Anything wrong with a separate device? whoever opens it decides
whether netns will work ...
Stefan Hajnoczi Jan. 21, 2020, 3:43 p.m. UTC | #13
On Tue, Jan 21, 2020 at 06:14:48AM -0500, Michael S. Tsirkin wrote:
> On Tue, Jan 21, 2020 at 10:07:06AM +0100, Stefano Garzarella wrote:
> > On Mon, Jan 20, 2020 at 11:02 PM Michael S. Tsirkin <mst@redhat.com> wrote:
> > > On Mon, Jan 20, 2020 at 05:53:39PM +0100, Stefano Garzarella wrote:
> > > > On Mon, Jan 20, 2020 at 5:04 PM Michael S. Tsirkin <mst@redhat.com> wrote:
> > > > > On Mon, Jan 20, 2020 at 02:58:01PM +0100, Stefano Garzarella wrote:
> > > > > > On Mon, Jan 20, 2020 at 1:03 PM Michael S. Tsirkin <mst@redhat.com> wrote:
> > > > > > > On Mon, Jan 20, 2020 at 11:17:35AM +0100, Stefano Garzarella wrote:
> > > > > > > > On Mon, Jan 20, 2020 at 10:06:10AM +0100, David Miller wrote:
> > > > > > > > > From: Stefano Garzarella <sgarzare@redhat.com>
> > > > > > > > > Date: Thu, 16 Jan 2020 18:24:26 +0100
> > > > > > > > >
> > > > > > > > > > This patch adds 'netns' module param to enable this new feature
> > > > > > > > > > (disabled by default), because it changes vsock's behavior with
> > > > > > > > > > network namespaces and could break existing applications.
> > > > > > > > >
> > > > > > > > > Sorry, no.
> > > > > > > > >
> > > > > > > > > I wonder if you can even design a legitimate, reasonable, use case
> > > > > > > > > where these netns changes could break things.
> > > > > > > >
> > > > > > > > I forgot to mention the use case.
> > > > > > > > I tried the RFC with Kata containers and we found that Kata shim-v1
> > > > > > > > doesn't work (Kata shim-v2 works as is) because there are the following
> > > > > > > > processes involved:
> > > > > > > > - kata-runtime (runs in the init_netns) opens /dev/vhost-vsock and
> > > > > > > >   passes it to qemu
> > > > > > > > - kata-shim (runs in a container) wants to talk with the guest but the
> > > > > > > >   vsock device is assigned to the init_netns and kata-shim runs in a
> > > > > > > >   different netns, so the communication is not allowed
> > > > > > > > But, as you said, this could be a wrong design, indeed they already
> > > > > > > > found a fix, but I was not sure if others could have the same issue.
> > > > > > > >
> > > > > > > > In this case, do you think it is acceptable to make this change in
> > > > > > > > the vsock's behavior with netns and ask the user to change the design?
> > > > > > >
> > > > > > > David's question is what would be a usecase that's broken
> > > > > > > (as opposed to fixed) by enabling this by default.
> > > > > >
> > > > > > Yes, I got that.
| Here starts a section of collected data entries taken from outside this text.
Relaxed structures: Ga4BP4Sb

The outermost plane of P on both faces of a (11-20) film of Ga4BP4Sb was replaced by N or As. The film has 40 atoms in its cell. They relaxed, at the in-plane lattice that an earlier step gave it.

A (11-20) film of Ga4BP4Sb, about 8 Å thick (on the ordered crystal's own axes), relaxed in PBEsol:
40
Lattice="15.9601 0 0 -0.9064 6.5252 0 0 0 18.7053" pbc="T T F"
Sb 0.581 5.761 5.834
P 10.24 0.32 6.246
P 13.114 2.977 6.205
P 6.491 4.201 6.266
Ga 15.366 3.549 6.612
Ga 12.435 0.84 6.866
Ga 8.695 4.706 6.918
P 3.617 1.465 6.973
Ga 5.864 2.131 7.096
B 2.359 6.05 7.253
Ga -0.852 6.357 8.015
Ga 9.472 1.164 8.316
Ga 12.335 3.803 8.271
Ga 5.629 5.094 8.283
P 9.973 3.466 8.421
P 12.778 6.116 8.376
P 7.131 0.832 8.493
Sb 0.692 2.286 8.472
P 3.236 4.823 8.49
B 2.95 2.573 8.555
P 3.689 1.561 10.215
P 6.677 4.095 10.212
Sb 0.239 5.549 10.234
B 2.497 5.835 10.151
P 10.426 0.203 10.285
P 13.231 2.853 10.329
Ga 12.788 0.541 10.434
Ga 6.082 1.831 10.423
Ga 9.018 4.427 10.389
Ga -0.399 3.094 10.69
B 2.812 2.788 11.453
Ga 5.411 5.394 11.609
P 3.164 4.728 11.733
Ga 9.148 1.443 11.787
Ga 11.982 4.102 11.84
Ga 15.819 0.287 12.094
P 6.945 0.938 12.44
P 9.786 3.583 12.459
P 12.661 6.239 12.501
Sb 1.034 2.499 12.871

A (11-20) film of Ga4BP4Sb, about 8 Å thick (on the ordered crystal's own axes), relaxed in r2SCAN:
40
Lattice="15.9601 0 0 -0.9064 6.5252 0 0 0 18.7053" pbc="T T F"
Sb 0.55 5.738 5.813
P 10.248 0.316 6.244
P 13.113 2.968 6.201
P 6.496 4.201 6.262
Ga 15.366 3.521 6.585
Ga 12.444 0.828 6.84
P 3.629 1.489 6.934
Ga 8.702 4.702 6.89
Ga 5.873 2.126 7.063
B 2.358 6.065 7.211
Ga -0.85 6.351 8.023
Ga 9.469 1.171 8.309
Ga 12.328 3.805 8.267
Ga 5.632 5.108 8.274
P 9.965 3.473 8.415
P 12.776 6.116 8.369
P 7.126 0.847 8.485
Sb 0.687 2.28 8.456
B 2.953 2.561 8.536
P 3.237 4.849 8.473
P 3.69 1.587 10.232
P 6.673 4.109 10.22
Sb 0.234 5.542 10.25
B 2.5 5.823 10.169
P 10.418 0.211 10.29
P 13.229 2.853 10.336
Ga 12.781 0.542 10.439
Ga 6.085 1.845 10.431
Ga 9.015 4.434 10.397
Ga -0.397 3.088 10.682
B 2.812 2.802 11.495
Ga 5.42 5.389 11.642
Ga 9.155 1.439 11.815
P 3.175 4.752 11.772
Ga 11.991 4.091 11.865
Ga 15.819 0.258 12.121
P 6.95 0.939 12.443
P 9.795 3.579 12.461
P 12.66 6.23 12.504
Sb 1.004 2.476 12.892

A (11-20) film of Ga4BP4Sb, about 8 Å thick (on the ordered crystal's own axes), with N for the outermost P, relaxed in PBEsol:
40
Lattice="15.9601 0 0 -0.9064 6.5252 0 0 0 20.0372" pbc="T T F"
Sb 2.047 0.125 6.541
Ga 14.315 2.453 6.589
N 12.77 2.12 7.644
N 6.724 4.326 7.638
N 9.331 6.512 7.643
P 3.758 1.682 7.721
Ga 6.074 2.579 7.678
Ga 12.065 0.402 7.846
Ga 8.571 4.805 7.82
B 2.712 6.276 7.962
Ga 0.114 0.205 8.835
Sb 0.664 2.818 8.859
P 12.899 5.728 8.874
P 7.117 1.014 9.012
Ga 9.467 1.114 8.994
P 9.978 3.406 9.024
Ga 12.42 3.369 9.014
Ga 5.702 5.254 8.999
B 2.962 2.811 9.22
P 3.32 4.991 9.235
P 3.773 1.728 10.802
B 2.509 6.073 10.817
P 10.431 0.143 11.013
Ga 12.874 0.107 11.023
Ga 6.155 1.992 11.038
P 6.664 4.277 11.026
Ga 9.014 4.377 11.043
P 13.353 2.465 11.163
Ga -0.339 3.468 11.203
Sb 0.211 6.081 11.178
B 3.165 3.014 12.075
Ga 9.024 1.543 12.218
Ga 11.612 3.664 12.191
P 3.305 4.944 12.316
N 7.177 1.064 12.4
N 9.784 3.249 12.394
N 12.317 5.382 12.393
Ga 5.621 5.841 12.36
Ga 13.862 5.716 13.448
Sb 1.593 3.387 13.497

A (11-20) film of Ga4BP4Sb, about 8 Å thick (on the ordered crystal's own axes), with N for the outermost P, relaxed in r2SCAN:
40
Lattice="15.9601 0 0 -0.9064 6.5252 0 0 0 20.0372" pbc="T T F"
Ga 14.009 2.722 6.347
Sb 2.176 0.112 6.439
N 12.735 2.146 7.603
N 6.747 4.298 7.644
N 9.353 6.494 7.635
P 3.801 1.667 7.691
Ga 6.099 2.552 7.653
Ga 12.081 0.413 7.811
Ga 8.589 4.791 7.797
B 2.755 6.255 7.922
Sb 0.675 2.774 8.793
Ga 0.09 0.206 8.932
P 12.887 5.733 8.881
P 7.136 0.992 8.995
Ga 9.475 1.092 8.98
P 9.969 3.386 9.025
Ga 12.395 3.369 9.003
Ga 5.723 5.231 8.997
B 2.975 2.769 9.194
P 3.338 4.986 9.226
P 3.791 1.724 10.811
B 2.522 6.032 10.843
P 10.423 0.123 11.012
Ga 12.848 0.106 11.035
Ga 6.176 1.968 11.04
P 6.682 4.255 11.042
Ga -0.363 3.469 11.105
Ga 9.022 4.355 11.058
P 13.341 2.47 11.156
Sb 0.222 6.037 11.244
B 3.208 2.993 12.115
Ga 9.042 1.528 12.24
Ga 11.628 3.675 12.227
P 3.348 4.93 12.346
N 7.2 1.035 12.393
N 9.807 3.232 12.402
N 12.282 5.408 12.434
Ga 5.646 5.815 12.384
Sb 1.723 3.374 13.598
Ga 13.556 5.984 13.69

A (11-20) film of Ga4BP4Sb, about 8 Å thick (on the ordered crystal's own axes), with As for the outermost P, relaxed in PBEsol:
40
Lattice="15.9601 0 0 -0.9064 6.5252 0 0 0 20.0372" pbc="T T F"
Sb 0.607 5.782 6.475
As 13.112 3.04 6.739
As 10.214 0.34 6.778
As 6.446 4.184 6.79
Ga 15.436 3.574 7.25
Ga 12.473 0.832 7.496
Ga 8.714 4.656 7.55
P 3.591 1.457 7.647
Ga 5.836 2.076 7.762
B 2.35 6.049 7.919
Ga -0.84 6.364 8.664
Ga 12.337 3.818 8.943
Ga 5.617 5.08 8.941
Ga 9.463 1.16 8.981
P 12.787 6.131 9.049
Sb 0.69 2.296 9.143
P 9.974 3.461 9.104
P 7.122 0.816 9.179
B 2.947 2.575 9.229
P 3.227 4.824 9.157
B 2.494 5.838 10.808
P 10.427 0.198 10.933
P 3.68 1.561 10.88
P 6.669 4.078 10.858
Sb 0.237 5.558 10.894
P 13.241 2.868 10.988
Ga 12.79 0.555 11.094
Ga 6.07 1.817 11.096
Ga 9.009 4.423 11.056
Ga -0.387 3.101 11.374
B 2.804 2.786 12.118
Ga 5.383 5.338 12.276
P 3.138 4.72 12.39
Ga 9.167 1.394 12.487
Ga 12.02 4.095 12.541
Ga 15.889 0.311 12.787
As 6.899 0.922 13.247
As 9.76 3.603 13.259
As 12.659 6.303 13.298
Sb 1.06 2.52 13.562

A (11-20) film of Ga4BP4Sb, about 8 Å thick (on the ordered crystal's own axes), with As for the outermost P, relaxed in r2SCAN:
40
Lattice="15.9601 0 0 -0.9064 6.5252 0 0 0 20.0372" pbc="T T F"
Sb 0.577 5.757 6.457
As 13.112 3.03 6.737
As 10.222 0.338 6.776
As 6.45 4.186 6.787
Ga 15.436 3.544 7.225
Ga 12.483 0.82 7.469
Ga 8.72 4.654 7.52
P 3.605 1.479 7.609
Ga 5.847 2.07 7.726
B 2.351 6.064 7.877
Ga -0.84 6.358 8.673
Ga 12.329 3.82 8.94
Ga 5.62 5.094 8.936
Ga 9.46 1.169 8.976
P 12.784 6.131 9.042
Sb 0.686 2.288 9.128
P 9.965 3.47 9.096
P 3.228 4.85 9.14
P 7.118 0.831 9.17
B 2.95 2.562 9.211
B 2.496 5.824 10.826
P 10.418 0.207 10.941
P 3.682 1.587 10.897
P 6.665 4.093 10.868
Sb 0.233 5.551 10.909
P 13.237 2.869 10.996
Ga 12.782 0.558 11.097
Ga 6.073 1.831 11.101
Ga 9.007 4.431 11.061
Ga -0.387 3.096 11.364
B 2.804 2.801 12.16
Ga 5.393 5.333 12.311
P 3.152 4.742 12.428
Ga 9.173 1.391 12.517
Ga 12.029 4.083 12.568
Ga 15.889 0.281 12.812
As 6.903 0.923 13.25
As 9.769 3.6 13.261
As 12.659 6.293 13.301
Sb 1.03 2.494 13.58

Thanks for clarifying.
> > > > > > I just reported a broken example that can be fixed with a different
> > > > > > design (due to the fact that before this series, vsock devices were
> > > > > > accessible to all netns).
> > > > > >
> > > > > > >
> > > > > > > If it does exist, you need a way for userspace to opt-in,
> > > > > > > module parameter isn't that.
> > > > > >
> > > > > > Okay, but I honestly can't find a case that can't be solved.
> > > > > > So I don't know whether to add an option (ioctl, sysfs ?) or wait for
> > > > > > a real case to come up.
> > > > > >
> > > > > > I'll try to see better if there's any particular case where we need
> > > > > > to disable netns in vsock.
> > > > > >
> > > > > > Thanks,
> > > > > > Stefano
> > > > >
> > > > > Me neither. so what did you have in mind when you wrote:
> > > > > "could break existing applications"?
> > > >
> > > > I had in mind:
> > > > 1. the Kata case. It is fixable (the fix is not merged on kata), but
> > > >    older versions will not work with newer Linux.
> > >
> > > meaning they will keep not working, right?
> > 
> > Right, I mean without this series they work, with this series they work
> > only if the netns support is disabled or with a patch proposed but not
> > merged in kata.
> > 
> > >
> > > > 2. a single process running on init_netns that wants to communicate with
> > > >    VMs handled by VMMs running in different netns, but this case can be
> > > >    solved opening the /dev/vhost-vsock in the same netns of the process
> > > >    that wants to communicate with the VMs (init_netns in this case), and
> > > >    passig it to the VMM.
> > >
> > > again right now they just don't work, right?
> > 
> > Right, as above.
> > 
> > What do you recommend I do?
> > 
> > Thanks,
> > Stefano
> 
> If this breaks userspace, then we need to maintain compatibility.
> For example, have two devices, /dev/vhost-vsock and /dev/vhost-vsock-netns?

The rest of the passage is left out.